NC State UniversityCollege of Agriculture & Life Sciences
Agriculture's Economic Impact

Twenty two million American workers produce, process, sell and trade the nation's food and fiber. But only 4.6 million of those people live on the farms-- slightly less than 2 percent of the total U.S. Population.

Consumers spend $547 billion for food originating on U.S. farms and ranches. Of each dollar spent on food, the farmer's share is approximately 23 cents. The rest are for costs beyond the farm gate: wages and materials for production, processing, marketing, transportation and distribution.

On average, every hour, 24 hours a day, 365 days a year, around $6 million in U.S. agricultural products--grains, oilseeds, cotton, meats, vegetables, snack foods, etc., will be consigned for shipment for export to foreign markets.

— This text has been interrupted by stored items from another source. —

Computed values

[GGA-PBEsol] Fe2PtNi5 (space group Pmmm): longest distance from Fe to its first shell of neighbours = 2.573 Å
[GGA-PBE] Sc₄Fe₂InAl (space group Pmmm), +2.4% biaxial strain in the (010) plane: longest distance from Fe to its first shell of neighbours = 2.743 Å, strain normal to the (010) plane = -1.512 %
[DFT-LDA] Fe₂CoNi (space group Pmmm), +1% biaxial strain in the (001) plane: longest distance from Fe to its first shell of neighbours = 2.458 Å, strain normal to the (001) plane = -0.510 %
[GGA-PBE] MnFe2Ni9 (space group Cmmm): longest distance from Fe to its first shell of neighbours = 2.517 Å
Crystal & Case & Functional & Remark & Result \\
\hline
one Cl2 molecule on free-standing nanoporous graphene (a C10 unit of two fused rings removed, 8 edge atoms each passivated by one H) & - & RPBE-D3(0) on r2SCAN+rVV10 geometries & r2SCAN+rVV10 missed its lab check on the few such cases measured; the molecule can also react with the sheet & physisorption energy (negative if bound) -0.450 eV \\
one Ne atom on free-standing graphene with a six-atom hole (one ring) & - & rev-vdW-DF2 on r2SCAN+rVV10 geometries & r2SCAN+rVV10 missed its lab check on the few such cases measured & physisorption energy (negative if bound) -0.038 eV \\
AlCl3/β-Si3N4(0001) (clean surface) & coverage 0.67 per nm², intact & rev-vdW-DF2//r2SCAN+rVV10 & not checked against measurements; the surface is metastable, as it has a lower form; at best metastable, as a reacted form is lower in r2SCAN+rVV10 & adsorption energy E_ads, with ½ E(Al2Cl6) as the adsorbate reference -3.20 eV \\
atomic sulfur on Cu(111) & 2.0 S atoms/nm², most stable site & BEEF-vdW on rescaled rev-vdW-DF2 geometries & the same calculation in rev-vdW-DF2 missed its lab check on pure metals & ΔE_ads for H2S(g) + * → S* + H2(g) (negative if exothermic) -1.07 eV \\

It all means more jobs and higher wages across the nation. U.S. agricultural exports generate more than $100 billion annually in business activity throughout the U.S. economy and provide jobs for nearly 1 million workers.

Agricultural land provides habitat for 75 percent of the nation's wildlife. Deer, moose, waterfowl and other species have shown significant population increases during the past several years.

Ethanol and new bio-diesel fuels made from corn and other grains are beneficial to the environment and promote energy security.